You can manage tavern upgrades — a wine cellar or infirmary, for example — as well as order food and drink and manage your menu and profit percentage. You can also hire patrons as heroes (only up to a small number, based on your tavern’s level), manage their equipment and level them up, and send them on quests.

The questing is essentially a RNG-influenced kinetic novel. You begin the quest from the tavern, which ends the day. You can queue up multiple quests if you have enough characters, but ultimately that just lets you progress through them more quickly; I don’t think there’s any benefit other than saving time — unless a quest timer is about to expire, I suppose. The quest interface comprises a large marked-up text box on the left of the screen and a cut-down world map on the right. Each quest is divided into a number of events, some of which are scripted as part of the quest itself, and some of which are ‘random’. You progress through the quest by hitting a button and when you get to an encounter and press the button, the game calculates some numbers based on a combination of RNG and your characters’ abilities to determine if you succeed. Oh, and you can change each character’s stance, too, which can affect the rolls by a few percent either way.
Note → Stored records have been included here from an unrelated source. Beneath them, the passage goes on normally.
Nb -2.866 -3.138 3.327
Sr -7.308 -6.209 4.095
Sr -7.308 -0.066 4.093
Nb -7.366 -9.411 4.261
Nb -4.474 -9.411 4.296
O -5.794 -4.481 5.043
O -5.794 -1.794 5.043
O -3.01 -10.775 5.122
O -3.01 -8.048 5.122
O -8.76 -4.48 5.051
O -8.76 -1.795 5.05
O -5.946 -10.741 5.154
O -5.945 -8.08 5.154
Nb -7.272 -3.137 5.901
Nb -4.326 -3.138 5.882
Sr -4.393 -12.502 6.11
Sr -4.391 -6.32 6.11
Nb -5.965 -9.411 6.857
O -7.263 -4.446 7.568
O -7.263 -1.828 7.567
O -4.508 -10.697 7.676
O -4.507 -8.125 7.677
Nb -5.783 -3.137 8.43

O in place of one Nb atom (Nb31O65Sr16, charge -3, atomic moments summing to 1.7 μB), loosely relaxed in r2SCAN:
112
Lattice="-5.8791 0 10.178 -5.8791 0 -10.178 0 -12.5471 0" pbc="T T T"
O -5.315 -3.141 -8.666
Nb -5.896 -9.412 -8.514
O -4.434 -10.717 -7.676
O -4.434 -8.106 -7.676
O -7.273 -4.461 -7.673
O -7.272 -1.818 -7.672
O -4.212 -4.703 -7.032
O -4.215 -1.574 -7.033
Nb -5.693 -3.139 -6.745
Sr -7.295 -6.208 -6.117
Sr -7.294 -0.069 -6.118
Nb -7.359 -9.412 -5.963
Nb -4.427 -9.412 -5.997
O -5.896 -10.754 -5.115
O -5.895 -8.069 -5.115
O -8.776 -4.487 -5.112
O -8.775 -1.79 -5.112
O -5.866 -4.463 -4.999
O -5.866 -1.814 -4.999
Sr -4.405 -12.525 -4.151
Sr -4.405 -6.298 -4.151
Nb -7.321 -3.138 -4.215
Nb -4.37 -3.138 -4.159
Nb -8.822 -9.411 -3.402
Nb -5.901 -9.412 -3.406
Nb -2.952 -9.412 -3.417
O -7.364 -10.719 -2.573
O -4.423 -10.721 -2.551
O -7.363 -8.104 -2.573
O -4.422 -8.102 -2.551
O -10.232 -4.441 -2.568
O -7.314 -4.436 -2.558
O -10.232 -1.835 -2.568
O -7.314 -1.84 -2.558
O -4.379 -4.479 -2.503
O -4.379 -1.797 -2.503
Nb -8.79 -3.138 -1.674
Nb -5.834 -3.138 -1.69
Nb -2.927 -3.138 -1.699
Sr -1.566 -6.253 -1.091
Sr -1.565 -0.023 -1.09
Sr -7.361 -6.233 -0.994
Sr -7.36 -0.043 -0.994
Nb -10.31 -9.412 -0.866
Nb -7.372 -9.411 -0.867
Nb -4.427 -9.412 -0.877
Nb -1.482 -9.412 -0.874
O -0.183 -4.589 -0.3
O -0.183 -1.688 -0.299
O -8.678 -4.497 -0.058
O -8.678 -1.779 -0.058
O -5.894 -10.755 -0.016
O -8.835 -10.74 -0.029
O -2.959 -10.747 -0.018
O -0.032 -10.743 -0.034
O -8.835 -8.083 -0.029
O -5.894 -8.068 -0.016
O -2.959 -8.076 -0.018
O -0.032 -8.081 -0.034
O -5.832 -4.481 0.01
O -2.919 -4.467 0.007
O -5.832 -1.795 0.01
O -2.919 -1.808 0.007
Nb -7.345 -3.138 0.83
Nb -1.324 -3.139 0.774
Nb -4.358 -3.138 0.851
Sr -4.4 -12.513 0.998
Sr -4.4 -6.31 0.998
Sr -10.401 -5.707 1.094
Sr -10.4 -0.568 1.094
Nb -8.845 -9.412 1.667
Nb -5.908 -9.412 1.687
Nb -2.945 -9.412 1.69
O -7.364 -10.717 2.517
O -1.491 -10.72 2.523
O -7.364 -8.105 2.517
O -1.491 -8.104 2.523
O -7.305 -4.419 2.511
O -4.339 -4.448 2.541
O -7.305 -1.856 2.51
O -4.338 -1.828 2.541
O -4.427 -10.715 2.553
O -4.426 -8.108 2.553
Nb -2.852 -3.138 3.35
Nb -5.813 -3.138 3.359
Nb -8.798 -3.138 3.494
Sr -7.425 -6.202 4.035
Sr -7.423 -0.074 4.036
Nb -7.366 -9.411 4.21
Nb -4.423 -9.412 4.217
O -8.829 -10.752 5.054
O -5.903 -10.763 5.058
O -2.941 -10.76 5.063
O -8.829 -8.071 5.054
O -5.903 -8.06 5.058
O -2.941 -8.064 5.063
O -5.82 -4.491 5.055
O -5.82 -1.784 5.055
O -8.725 -4.464 5.236
O -8.725 -1.811 5.236
Nb -4.352 -3.138 5.916
Nb -7.28 -3.138 5.955
Sr -4.407 -12.51 6.072
Sr -4.408 -6.312 6.072
Nb -5.902 -9.412 6.765
O -7.366 -10.707 7.58
O -4.426 -10.708 7.627
O -7.366 -8.116 7.58
O -4.426 -8.115 7.627
O -7.34 -4.432 7.568
O -7.34 -1.844 7.568
Nb -5.858 -3.138 8.436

There’s no direct control over character actions. All of those great skills are effectively just modifiers to the core skill group numbers, and the quests themselves are the same every time you play the game; the only procedural generation is in the ‘random’ characters that sometimes enter your tavern and events that can occur during the quests. Fairly quickly the whole thing starts to feel rather shallow.

That’s not to say it’s not fun, though. The writing for the quests is mostly very good, with a dry and clever sense of humor and only a relatively small number of grammatical errors. And there are a LOT of quests: hundreds of the things! I haven’t reached anywhere near the end.

The game is in Early Access and it shows. Mostly the questing system is functional, though I’m uncertain whether it’s finished or will be expanded further. The tavern management section of the game, by comparison, is quite bare bones and has a lot of obviously unfinished features. From placeholder text (“The Quest with a Name”, “[Quest not found]”), to “coming soon” notices in character backgrounds, and sections marked as work in progress, there’s not enough here yet to get excited about. This should improve with time, but don’t expect too much at the moment.

There are also many bugs, though most of them are minor. Perhaps the most annoying I’ve encountered so far is that quests sometimes take more days than specified in their descriptions, which really stuffs up planning. Some weird control words in quest text, quest text not matching game occurrences (e.g. being offered gold and earning XP), tavern characters playing musical chairs, and non-working Steam achievements are all quite common, too. The quest log would be better in chronological (rather than reverse-chronological) order to make it easier to read — and a button to save it somewhere would be nice, too — and the loading times can be surprisingly long.

Verdict

I think Epic Tavern will be a really good game eventually. At the moment, though, parts of it are sorely lacking and rather buggy, though that’s pretty much expected in Early Access. Is it worth the asking price? No, definitely not. But it is a unique combination of game genres that I don’t think you’ll find anywhere else, and it is fun in its own way.